A study on optimum surfactant to multiwalled carbon nanotube ratio in alcoholic stable suspensions via UV–Vis absorption spectroscopy and zeta potential analysis

Abstract

Common ultrasonication and centrifugation techniques could be utilized for dispersion of carbon nanotubes in solvents. However, there are few studies investigating the effect of concentration of species on stability of surfactant modified suspensions focusing on specific dispersants. Therefore, in this study, UV–Vis absorption spectroscopy, sedimentations tests, zeta (ζ) potential and dynamic light scattering analyses (DLS) were used as tools to estimate the optimal surfactant to multi walled carbon nanotubes (MWCNTs) weight ratio in stable centrifuged suspensions.

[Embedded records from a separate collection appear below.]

dicesium carbonate in P2₁/c, monoclinic by BEEF-vdW, with its ensemble's spread → E_f -1.8 eV atom⁻¹ [experimental value: formation enthalpy = -1139.7 kJ/mol (298 K)]
TlInP₂Se₆ in P1̄, triclinic by BEEF-vdW → E_f -0.3 eV atom⁻¹
rhombohedral dibismuth tritelluride by rev-vdW-DF2 (remark: without LO-TO splitting) → highest Γ-point phonon frequency 137 1/cm [experimental value: highest zone-centre phonon = 134 cm⁻¹ (tetradymite, Raman spectroscopy)]
fcc Ir in Fm-3m by HSEsol → polycrystalline shear modulus G 277 GPa, Young's modulus of a randomly oriented polycrystal 683 GPa, Poisson coefficient ν in the isotropic approximation 0.232, elastic tensor component C11 717 GPa, elastic tensor component C12 278 GPa, elastic tensor component C13 278 GPa [experimental value: shear modulus = 210 GPa (fcc), Young's modulus = 524 GPa (bulk value), Poisson's ratio = 0.26, C11 = 580 GPa (single crystal, 300 K), C12 = 242 GPa (single crystal, 300 K)]
α-SnO in P4/nmm by r²SCAN+D3 → E_f -1.4 eV atom⁻¹ [experimental value: formation enthalpy = -285.8 kJ/mol, or -1.481 eV/atom (romarchite)]
antifluorite diberyllium boride by BLYP → elastic tensor component C33 257 GPa, elastic tensor component C44 138 GPa, elastic tensor component C66 138 GPa
Cs₄Ge(P₂Se₆)₂ in Pca2₁, orthorhombic, based on the r²SCAN-rVV10 crystal structure by hybrid DFT (HSE06) (remark: it relaxed far from the starting structure) → calculated E_g (direct) 2.14 eV
monoclinic potassium lutetium double tungstate by vdW-DF3-opt2 → volume per atom 13 Å^3/atom [experimental value: volume = 12.85 Å³/atom (293 K, diffraction)]
CuSe3Br in Pmna by rev-vdW-DF2 → E_f -0.1 eV atom⁻¹
TmFeO3 in Pnma by r²SCANh → volume per atom 11 Å^3/atom [experimental value: volume = 11.10 Å³/atom (diffraction)]
PrPt in Pnma by r²SCAN+D3 → volume per atom 24 Å^3/atom
tetragonal spinel LiZnNbO4 in P4322 by hybrid DFT (HSE06) → calculated E_g (direct) 4.78 eV
MnV2O4 in Fd-3m by r²SCAN+D4 → bulk modulus B 180 GPa
Ni₂TiSn in Fm3̄m, cubic by rev-vdW-DF2 → total magnetic moment per atom 0.0 Bohr magnetons per atom
H-phase Ti₂AlC by OFR2 → a-axis lattice constant 3.048 Å, unit-cell parameter c 13.642 Å [experimental value: a = 3.06, c = 13.62 Å (H phase, Cr2AlC type)]
orthorhombic samarium monoaluminate by r²SCAN+rVV10 → a-axis lattice constant 5.270 Å, unit-cell edge length b 7.448 Å, unit-cell parameter c 5.275 Å [experimental value: a = 5.29, b = 7.474, c = 5.291 Å (diffraction, on the paper's own axes)]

MWCNTs colloids were prepared via addition of sodium dodecylbenzene sulfonate (SDBS) with ultrasonication and centrifugation in isopropyl alcohol (IPA). Coupling information gathered from overlapped absorption spectra and weighed dried sediments enabled estimation of MWCNTs concentrations in centrifuged suspensions (supernatant). By utilizing sediments weight and zeta potential observations, optimum SDBS/MWCNTs weight ratios were calculated. The results have shown that the SDBS/MWCNTs ratio should be 9 or higher in supernatants in order to obtain stable suspensions. It was also observed that increasing SDBS/MWCNTs concentrations over 9 in supernatants gradually decreased the zeta potentials of studied suspensions. Higher SDBS/MWCNTs ratios, also decreased settling velocities that were attributed to increased viscosity of supernatants. In addition to overlapping spectra technique, which relies on utilization of spectra related to centrifuged and uncentrifuged suspensions only for quantitative analysis, differential UV–Vis spectra were also utilized for the assessment of SDBS/MWCNTs ratios in supernatants. Presence of SDBS in supernatants (prepared by removing contribution of MWCNTs by using COOH modified MWCNTs’ UV–Vis absorption spectrum) exhibited an unexpected hyperchromic shift in maximum wavelength in spectra leading to misleading estimations of surfactant concentrations.